> [Work request]
After finding the line with "beta-MgAgSb; -; +1.5%" in the entries below, retype exactly each line from there through the line with "monoclinic AgHg₂InSe₂S₂; Cm;", including that final line.
^^^^^^^^
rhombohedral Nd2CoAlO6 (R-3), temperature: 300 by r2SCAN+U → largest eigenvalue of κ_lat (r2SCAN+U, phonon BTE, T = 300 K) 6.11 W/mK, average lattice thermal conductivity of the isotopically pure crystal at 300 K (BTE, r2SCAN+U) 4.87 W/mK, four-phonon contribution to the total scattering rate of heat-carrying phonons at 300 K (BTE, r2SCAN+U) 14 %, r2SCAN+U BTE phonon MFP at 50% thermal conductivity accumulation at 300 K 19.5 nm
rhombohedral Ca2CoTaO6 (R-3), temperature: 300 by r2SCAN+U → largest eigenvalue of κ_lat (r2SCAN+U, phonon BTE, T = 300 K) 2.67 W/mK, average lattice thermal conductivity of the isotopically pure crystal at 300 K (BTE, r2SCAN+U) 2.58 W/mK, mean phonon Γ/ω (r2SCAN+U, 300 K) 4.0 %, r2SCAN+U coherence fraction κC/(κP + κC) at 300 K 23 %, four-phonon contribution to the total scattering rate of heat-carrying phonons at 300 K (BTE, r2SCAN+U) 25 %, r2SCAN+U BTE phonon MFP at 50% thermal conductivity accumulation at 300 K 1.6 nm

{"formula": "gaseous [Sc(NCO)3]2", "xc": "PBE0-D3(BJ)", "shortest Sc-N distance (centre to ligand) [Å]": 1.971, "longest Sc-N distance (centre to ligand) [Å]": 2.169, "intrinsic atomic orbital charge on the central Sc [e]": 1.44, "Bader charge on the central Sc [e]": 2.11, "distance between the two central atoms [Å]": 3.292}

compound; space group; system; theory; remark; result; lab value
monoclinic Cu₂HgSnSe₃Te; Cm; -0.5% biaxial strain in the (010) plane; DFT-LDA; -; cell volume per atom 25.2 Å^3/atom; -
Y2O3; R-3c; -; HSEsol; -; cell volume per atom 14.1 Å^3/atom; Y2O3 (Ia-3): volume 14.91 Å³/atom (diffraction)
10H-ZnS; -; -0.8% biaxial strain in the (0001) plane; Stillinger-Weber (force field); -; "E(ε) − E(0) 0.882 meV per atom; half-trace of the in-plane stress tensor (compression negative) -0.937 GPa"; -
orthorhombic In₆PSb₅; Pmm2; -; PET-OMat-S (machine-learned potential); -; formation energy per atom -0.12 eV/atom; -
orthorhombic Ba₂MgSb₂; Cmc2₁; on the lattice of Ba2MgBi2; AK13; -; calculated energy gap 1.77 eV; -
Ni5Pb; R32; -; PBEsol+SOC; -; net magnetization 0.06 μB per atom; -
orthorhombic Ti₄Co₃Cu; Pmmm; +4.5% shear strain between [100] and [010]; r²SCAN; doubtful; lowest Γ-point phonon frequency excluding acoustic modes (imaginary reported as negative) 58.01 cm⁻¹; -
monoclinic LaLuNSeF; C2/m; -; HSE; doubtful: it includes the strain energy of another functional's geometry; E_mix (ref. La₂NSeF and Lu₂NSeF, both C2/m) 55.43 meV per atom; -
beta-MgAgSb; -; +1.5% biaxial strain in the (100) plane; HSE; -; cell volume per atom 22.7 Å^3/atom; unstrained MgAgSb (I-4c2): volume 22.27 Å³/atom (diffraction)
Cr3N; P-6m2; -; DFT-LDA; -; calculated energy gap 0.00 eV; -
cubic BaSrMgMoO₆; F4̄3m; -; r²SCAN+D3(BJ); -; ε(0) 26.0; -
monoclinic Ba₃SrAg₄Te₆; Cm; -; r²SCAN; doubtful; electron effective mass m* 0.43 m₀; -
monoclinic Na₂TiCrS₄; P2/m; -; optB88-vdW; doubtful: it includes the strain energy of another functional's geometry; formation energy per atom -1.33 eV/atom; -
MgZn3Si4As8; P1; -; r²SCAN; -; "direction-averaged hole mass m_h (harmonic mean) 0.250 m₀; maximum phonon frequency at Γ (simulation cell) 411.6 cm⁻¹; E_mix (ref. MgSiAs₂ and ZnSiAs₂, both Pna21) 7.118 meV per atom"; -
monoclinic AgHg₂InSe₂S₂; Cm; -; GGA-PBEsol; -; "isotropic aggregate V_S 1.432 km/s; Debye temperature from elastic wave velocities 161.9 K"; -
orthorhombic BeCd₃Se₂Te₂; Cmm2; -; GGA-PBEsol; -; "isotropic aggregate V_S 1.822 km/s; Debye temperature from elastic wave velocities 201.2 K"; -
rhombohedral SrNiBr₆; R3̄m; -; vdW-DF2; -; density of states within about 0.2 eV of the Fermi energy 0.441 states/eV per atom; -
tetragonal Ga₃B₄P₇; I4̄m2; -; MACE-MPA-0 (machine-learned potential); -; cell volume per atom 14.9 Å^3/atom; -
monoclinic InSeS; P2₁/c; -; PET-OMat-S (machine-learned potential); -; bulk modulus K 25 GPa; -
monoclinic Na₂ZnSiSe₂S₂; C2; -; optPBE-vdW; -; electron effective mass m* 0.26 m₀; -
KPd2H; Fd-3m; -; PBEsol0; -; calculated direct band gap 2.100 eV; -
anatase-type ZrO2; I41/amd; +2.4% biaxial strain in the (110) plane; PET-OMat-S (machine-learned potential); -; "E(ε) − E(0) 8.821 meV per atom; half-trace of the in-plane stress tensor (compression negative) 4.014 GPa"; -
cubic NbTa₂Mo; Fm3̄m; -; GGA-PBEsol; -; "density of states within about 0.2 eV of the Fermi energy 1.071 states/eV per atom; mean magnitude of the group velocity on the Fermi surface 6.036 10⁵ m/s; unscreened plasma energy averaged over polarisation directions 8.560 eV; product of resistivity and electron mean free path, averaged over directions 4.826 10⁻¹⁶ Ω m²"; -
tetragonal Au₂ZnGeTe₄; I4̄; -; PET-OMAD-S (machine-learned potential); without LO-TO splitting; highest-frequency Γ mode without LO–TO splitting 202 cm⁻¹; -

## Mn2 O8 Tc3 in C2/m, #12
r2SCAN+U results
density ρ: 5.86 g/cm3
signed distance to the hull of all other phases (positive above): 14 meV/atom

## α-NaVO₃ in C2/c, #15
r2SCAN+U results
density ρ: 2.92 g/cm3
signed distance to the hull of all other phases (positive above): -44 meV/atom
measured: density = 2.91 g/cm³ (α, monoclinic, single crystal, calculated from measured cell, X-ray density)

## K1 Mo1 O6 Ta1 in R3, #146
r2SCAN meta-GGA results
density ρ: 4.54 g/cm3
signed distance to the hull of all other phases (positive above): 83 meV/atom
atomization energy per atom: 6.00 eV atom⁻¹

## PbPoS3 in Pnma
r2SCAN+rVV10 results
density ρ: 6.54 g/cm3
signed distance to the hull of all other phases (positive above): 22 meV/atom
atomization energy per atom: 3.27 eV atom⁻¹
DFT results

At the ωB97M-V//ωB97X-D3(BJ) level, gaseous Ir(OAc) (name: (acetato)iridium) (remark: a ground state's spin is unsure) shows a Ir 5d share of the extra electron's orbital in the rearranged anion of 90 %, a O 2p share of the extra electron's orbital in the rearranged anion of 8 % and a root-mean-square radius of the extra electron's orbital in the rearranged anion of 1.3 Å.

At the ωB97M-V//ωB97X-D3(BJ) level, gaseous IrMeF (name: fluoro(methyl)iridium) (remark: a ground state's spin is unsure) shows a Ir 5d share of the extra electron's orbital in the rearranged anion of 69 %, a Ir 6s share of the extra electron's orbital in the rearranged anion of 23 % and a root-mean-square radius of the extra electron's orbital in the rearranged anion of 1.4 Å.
^^^^^^^^
> [Answer to the problem]
beta-MgAgSb; -; +1.5% biaxial strain in the (100) plane; HSE; -; cell volume per atom 22.7 Å^3/atom; unstrained MgAgSb (I-4c2): volume 22.27 Å³/atom (diffraction)
Cr3N; P-6m2; -; DFT-LDA; -; calculated energy gap 0.00 eV; -
cubic BaSrMgMoO₆; F4̄3m; -; r²SCAN+D3(BJ); -; ε(0) 26.0; -
monoclinic Ba₃SrAg₄Te₆; Cm; -; r²SCAN; doubtful; electron effective mass m* 0.43 m₀; -
monoclinic Na₂TiCrS₄; P2/m; -; optB88-vdW; doubtful: it includes the strain energy of another functional's geometry; formation energy per atom -1.33 eV/atom; -
MgZn3Si4As8; P1; -; r²SCAN; -; "direction-averaged hole mass m_h (harmonic mean) 0.250 m₀; maximum phonon frequency at Γ (simulation cell) 411.6 cm⁻¹; E_mix (ref. MgSiAs₂ and ZnSiAs₂, both Pna21) 7.118 meV per atom"; -
monoclinic AgHg₂InSe₂S₂; Cm; -; GGA-PBEsol; -; "isotropic aggregate V_S 1.432 km/s; Debye temperature from elastic wave velocities 161.9 K"; -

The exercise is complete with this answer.